Module time calibration - work notes (in svn for reference)
Vlastimil Babka

Goal:
- tweak inputs or settings of CPU consuming modules to have comparable
and reasonably long isolated durations.
- classes of inputs (short, medium, long) - how to select them?

===
In the following, the develoment is ordered as newest-first.
===

==========================================

libquantum: tuned the parameters somewhat

libquantum-small: 60 - 190ms
33, 35, 39, 45, 51, 55
5

liquantum-medium: 410ms - 3s
75, 81, 95 (~1s), 99, 105, 111, 115, 117, 123 (~1s), 143 (~3s)
25

==

lbm
- time steps of 1 results in ~1s duration, getting less than that would require modifications of the input file
  and naive removal of a block in there breaks the module.
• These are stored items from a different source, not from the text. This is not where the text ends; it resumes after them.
Calculated properties

In6Se5S, sheet, +2% uniaxial strain along a shortest lattice vector | CHGNet 0.3.0 (machine-learned potential) | strain energy 0.706 meV per atom | in-plane uniaxial stress (+ tensile, − compressive) 0.280 N/m
NiCu3 (space group C2/m) | DFT-PBE | electronic density of states near the Fermi level (within about 0.2 eV) 0.515 states/eV per atom
PtSi4C4Sn (space group R3m) | rev-vdW-DF2 (remark: doubtful: the gap is so narrow that the bands may be inverted) | electron effective mass m* 1.00 m₀
ordered W0.5Mo0.5Se1.5Te0.5, 2D sheet, uniaxially strained by +0.75% along a shortest lattice vector | rev-vdW-DF2 (remark: doubtful) | ionisation energy 5.51 eV
ordered Ge0.875Sn0.125 (space group P3m1), (0001)-plane biaxial strain: +1% | DFT-PBEsol | lattice parameter a 4.128 angstrom | cell parameter along the c axis 13.38 angstrom | density 5.271 g/cm³ | ⟨dNN⟩ 2.493 angstrom | minimum first-shell distance around Ge 2.462 angstrom | distance from Ge to its farthest first-shell neighbor 2.635 angstrom
AsVSe4 (space group P-6m2) | PBE+D3(BJ) | electron spin polarization in an energy window around EF -26.23 % | maximum local spin moment 0.913 μ_B
HfGeO4 (hafnium germanate) (space group P-4m2) | MACE-MPA-0 (machine-learned potential) | average volume per atom 10.8 Å3/atom [experimental value: HfGeO4 (I41/a): volume 10.34 Å³/atom (diffraction)]
Cu2InGaO4 (space group P-3m1) | DFT-r2SCAN | bulk modulus K 153 GPa
anatase (titanium dioxide), external pressure of 2 GPa | DFT-PBE | average volume per atom 11.6 Å3/atom [experimental value: TiO2 (I41/amd) at ambient pressure: volume 11.17 Å³/atom (diffraction)]
InBN2 (space group P3m1) | PET-OMat-S (machine-learned potential) | formation enthalpy 0.14 eV atom⁻¹
ordered Mg0.5Zn0.5O (space group P3m1), ε_biax = +2% in the (0001) plane, all other strains zero | PBEsol+D3 (remark: without LO-TO splitting) | highest phonon wavenumber at q = 0 (without LO–TO splitting) 525 1/cm
BiSnSbTe4, 2D sheet, -1.5% in-plane biaxial strain | HSE06@PBE | computed smallest direct gap 1.065 eV
Sn2GeSe6, sheet, +3% biaxial strain in its plane | DFT-PBE (remark: without LO-TO splitting) | highest phonon wavenumber at q = 0 (without LO–TO splitting) 252 1/cm
ordered Si3.5Ge0.5C3 (space group R3m), external pressure of 4 GPa | DFT (LDA) | average volume per atom 11.4 Å3/atom
SnGaNiMn (space group F-43m) | PET-OMat-S (machine-learned potential) | average volume per atom 16.2 Å3/atom
spinel sodium tungstate, ε_biax = +2.4% in the (001) plane, all other strains zero | HSE06@PBE | computed band gap 6.29 eV
ordered PbZr0.5Ti0.5O3 (space group I4/m), (110)-plane biaxial strain: +2% | PET-OMat-S (machine-learned potential) | average volume per atom 13.8 Å3/atom
Fe5Mn3 (space group Cmm2), external pressure of 6 GPa | DFT-PBEsol | electronic density of states near the Fermi level (within about 0.2 eV) 1.298 states/eV per atom | electron spin polarization in an energy window around EF 41.48 % | maximum local spin moment 2.105 μ_B
ordered W0.5Mo0.5SeTe (space group P-6m2), ε_biax = +1.5% in the (0001) plane, all other strains zero | rSCAN (remark: doubtful: the gap is so narrow that the bands may be inverted) | hole effective mass (harmonic mean over directions) 0.598 m₀
WMoS4 (space group C2/m), at 1.5 GPa | PET-OMAD-S+D3(BJ) (machine-learned potential) | average volume per atom 16.1 Å3/atom
ordered Hg0.5Cd0.5CO3 (space group R-3) | DFT-PBE | hole effective mass (harmonic mean over directions) 1.732 m₀
rock-salt lutetium bismuthide (space group Fm-3m), +1.6% axial strain in the [111] direction | PBEsol+D3(BJ) | average volume per atom 27.7 Å3/atom
PdPtCs4C4 (space group P-3m1) | PET-OMat-S (machine-learned potential) | average volume per atom 30.2 Å3/atom
antifluorite Mg2Sn (space group Fm-3m) | r2SCAN+D3(BJ) | average volume per atom 25.2 Å3/atom [experimental value: volume 25.80 Å³/atom (diffraction)]
SnTi2TaSe8 (space group P2/m), external pressure of 4 GPa | PBE+D3(BJ) (remark: doubtful) | electronic density of states near the Fermi level (within about 0.4 eV) 0.360 states/eV per atom
ordered In0.5Ga0.5N (space group Cm) | GLLB-SC | hole effective mass (harmonic mean over directions) 0.253 m₀
SiGe (space group Pmma), -0.8% uniaxial strain along [001] | GW (G₀W₀@PBE) | computed smallest direct gap 1.052 eV
AgW3 (space group R-3m) | DFT-PBEsol | formation enthalpy 0.46 eV atom⁻¹
Cu (space group Fm-3m), at 1.5 GPa | BLYP | electronic density of states near the Fermi level (within about 0.2 eV) 0.292 states/eV per atom | Fermi velocity averaged over the Fermi surface 11.47 10⁵ m/s
ordered Zn0.5Hg0.5Se0.5Te0.5 (space group Pmm2), with the lattice vectors of CdHgSeTe | PET-OMat-S (machine-learned potential) | bulk modulus K 24 GPa
ordered ScGa0.5Al0.5O3 (space group R3) | DFT-r2SCAN | bulk modulus K 196 GPa
ordered CdS0.5Se0.25Te0.25 (space group Cm) | DFT-PBEsol | average volume per atom 27.6 Å3/atom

The train and ref input files yield same results.


lbm-medium: 1s - 3s
steps 1,2,3

==

sjeng
- try to change the numbers on even lines in the test input file, should control depth of searching?
  with the default 10/11 it's ~6s
- with 1/1/ it's 360ms
- removing the second input it's 270ms

sjeng-small: 270ms - 300 ms
- only first line from spec test input, low depth
depth 2, 5, 6

sjeng-medium: 410 ms - 1450ms
- spec test with lower depths
depths 5/6, 6/7, 7/8, 8/9

==

bzip2
- changed input size granularity from 1 MB to 128 KB, added it as a parameter instead of hardcoded '2'
- find appropriate files to compress

bzip2-small: 25-240 ms
- file: text.html, dryer.jpg, bzip2.input (=lbm.input)
- inputsize: 1, 2

bzip2-medium: 300 ms - 2.5s
- file: input.program
- inputsize: 4-32

==

lzw-small: 3ms - 18 ms
- file: lzw.input (=lbm.input), text.html, byoudoin.jpg, dryer.jpg
- maxbits: 16

lzw-medium: ~190-200ms
- file: input.program
- maxbits: 12-16

==

fft-tiny: 1ms
- buffer: 1M

fft-small: 13ms
- buffer: 4M

==
mfc
- implemented input shortener in bin/utils/mfc-shorten-input.py, used on SPEC test input

mfc-small: 89 ms - 300ms (450 - 500 timetables)
- file: mfc-small1.input, mfc-small2.input, mfc-small3.input, mfc-small4.input

unfeasible (smallest available input too large): astar, namd

===========================================

===
trunk -r112
===

Approximate times of modules (on washington) and analysis

memspeedmp (1 MB, 128 pointers) ~ 60ms

fft (buffer size 64) ~ 70ns
- the buffer size is probably unrealistically small, must check config

astar (astar-lake.cfg = SPEC test/lake.cfg) ~ 12s
- probably the smallest input available in SPEC CPU2006 (train and ref are larger)
- train/rivers1.cfg takes ~ 60s
- would need to find some input outside the SPEC suite to get less time

lbm (lbm.input) ~ 16s
- uses SPEC test input, train and ref use different files with same size and similar "ascii-art" contents,
  the setting that probably affects the execution time is in the accompanying lbm.in file and determines
  the number of time steps to compute (test 20, train 300, ref 3000)
- module wrapper hardcodes 20 time steps, changed to module parameter

mcf (mcf.input = SPEC test input) ~ 9s
- SPEC has no shorter input, we could maybe try truncating it (text file with numbers) and see what happens

namd (1 iteration) ~ 19s
- uses the only input that's in the SPEC suite. The time is controlled by the number of iterations.
  SPEC uses 1 for test/train, 38 for ref run. Even with 1 iteration, it's 19s, we thus cannot get less
  using the SPEC input file.

bzip2 (probably lbm's input file, not any of the SPEC input files for bzip2) ~ 1s
- thanks to its nature we can use anything as input, just keep in mind that SPEC readme says it's
  compressing only in memory (but we won't need too large files to obtain reasonable runtimes it seems)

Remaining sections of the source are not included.